According to the bug thread about the linker and method offsets, which bug has been marked as a duplicate?

- PASSAGE
◆ ◆ ◆ ◆ ◆
The only known way to do it right is is to run:
$ otool -tv thelibrary.a | grep ^.......2
and if anything is printed, it's thumb.
*** Bug 1686 has been marked as a duplicate of this bug. ***
Created attachment 777 [details]
Zoltan, I hope this description can help you fix / workaround this bug:
The issue is that the linker inserts code in between methods for an assembly, and since we store offsets to methods in the aot compiled assembly those offsets end up all wrong once the linker has done its job.
To illustrate attached is a partial disassembled mscorlib.
For System_Runtime_Remoting__Lease_CheckNextSponsor the code offset is correct. The next method we aot compiled is System_Runtime_Remoting_Lifetime_Lease_ProcessSponsorResponse_object_bool (line 969), which in mscorlib.s (and mscorlib.o) is just after System_Runtime_Remoting__Lease_CheckNextSponsor, and the offset we store in the aot image makes the runtime return line 162 as the start of System_Runtime_Remoting_Lifetime_Lease_ProcessSponsorResponse_object_bool, but that is where the linker has decided to do some magic and has inserted some other code. This causes us to randomly execute random code.
I just tried storing the actual location of the method in code_offsets instead of just a calculated offset, and the code_offsets array is then correctly linked to point to the actual methods and not random memory (but this has other consequences so it doesn't work as-is):
Zoltan: last comment has a description of the problem
Sorry, the attachment is a from the final linked binary, not mscorlib.
Storing the actual methods can work, however, it might require runtime relocations, so it might be slower. Can you check that at runtime, the array
contains the actual methods ? i.e. at aot-runtime.c, around line 1209, the
'amodule->code_offsets' array should point to the methods themselves.
◆ ◆ ◆ ◆ ◆
- INPUT DATA
{"formula": "ordered NaGeCl₁.₅Br₁.₅", "sg": "P4̄m2", "xc": "GGA-PBE", "calculated direct band gap [eV]": 0.278}
{"formula": "SiSe₂", "sg": "Ibam", "case": "+1.5% (100) biaxial strain", "xc": "LDA", "calculated direct band gap [eV]": 1.593}
{"formula": "Cd2ZnF6", "sg": "Immm", "case": "at 12 GPa", "xc": "GGA-PBE", "calculated direct band gap [eV]": 3.584}
{"formula": "ordered In₀.₅Ga₀.₅S₀.₅Te₀.₅", "sg": "Pmn2₁", "case": "under uniaxial strain of +3% in the [100] direction", "xc": "revPBE+D3(BJ)", "calculated direct band gap [eV]": 0.897}
{"formula": "ordered Si₀.₂₅Ge₀.₇₅O₂", "sg": "Immm", "case": "-2% (001) biaxial strain", "xc": "HSE06@PBE", "calculated direct band gap [eV]": 4.313}
{"formula": "In2GeSiO7", "sg": "Cm", "xc": "HSE03", "calculated direct band gap [eV]": 4.077}
{"formula": "ordered SrZr₀.₂₅Ti₀.₇₅O₃", "sg": "Pmmm", "xc": "MS2", "calculated direct band gap [eV]": 2.500}
{"formula": "wurtzite ZnSe", "sg": "P63mc", "case": "-1% biaxial strain in the (0001) plane", "experiment": "unstrained ZnSe (wurtzite, P63mc): band gap 2.8 eV", "xc": "r²SCAN", "calculated direct band gap [eV]": 2.011}
{"formula": "ordered Sn₀.₇₅Ge₀.₂₅O₂", "sg": "Cmmm", "xc": "LAK", "calculated direct band gap [eV]": 1.941}
{"formula": "B1 LiCl", "experiment": "band gap 9.5 eV (rock-salt, approximate)", "xc": "r²SCAN", "calculated direct band gap [eV]": 7.441}
{"formula": "InGaO₃ II", "experiment": "InGaO3 (β-Ga2O3 type, C2/m): band gap 3.3 eV (approximate)", "xc": "PBE0", "calculated direct band gap [eV]": 4.202}
{"formula": "ordered Mg₀.₂₅Zn₀.₂₅Cd₀.₅O", "sg": "Cmc2₁", "case": "-3.6% (010) biaxial strain", "xc": "revPBE+D3(BJ)", "calculated direct band gap [eV]": 0.702}
{"formula": "Li₁₆Nb₂N₈O", "sg": "R3̄", "case": "+0.8% (0001) biaxial strain", "xc": "HSE06@PBE", "calculated direct band gap [eV]": 4.603}
{"formula": "2H-WTe₂", "xc": "r2SCAN+rVV10", "calculated direct band gap [eV]": 1.062}
{"formula": "ordered PbS₀.₅Se₀.₅", "sg": "P4/nmm", "experiment": "PbS0.5Se0.5 (alloy, Fm-3m): band gap 0.33 eV (300 K)", "xc": "GW (G0W0@PBE)", "calculated direct band gap [eV]": 0.566}
{"formula": "ordered Sn₀.₅Si₀.₅O₂", "sg": "Cmmm", "case": "+1.5% (001) biaxial strain", "xc": "mBJ", "calculated direct band gap [eV]": 3.363}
◆ ◆ ◆ ◆ ◆
- RESULT FOR THIS TASK
Bug 1686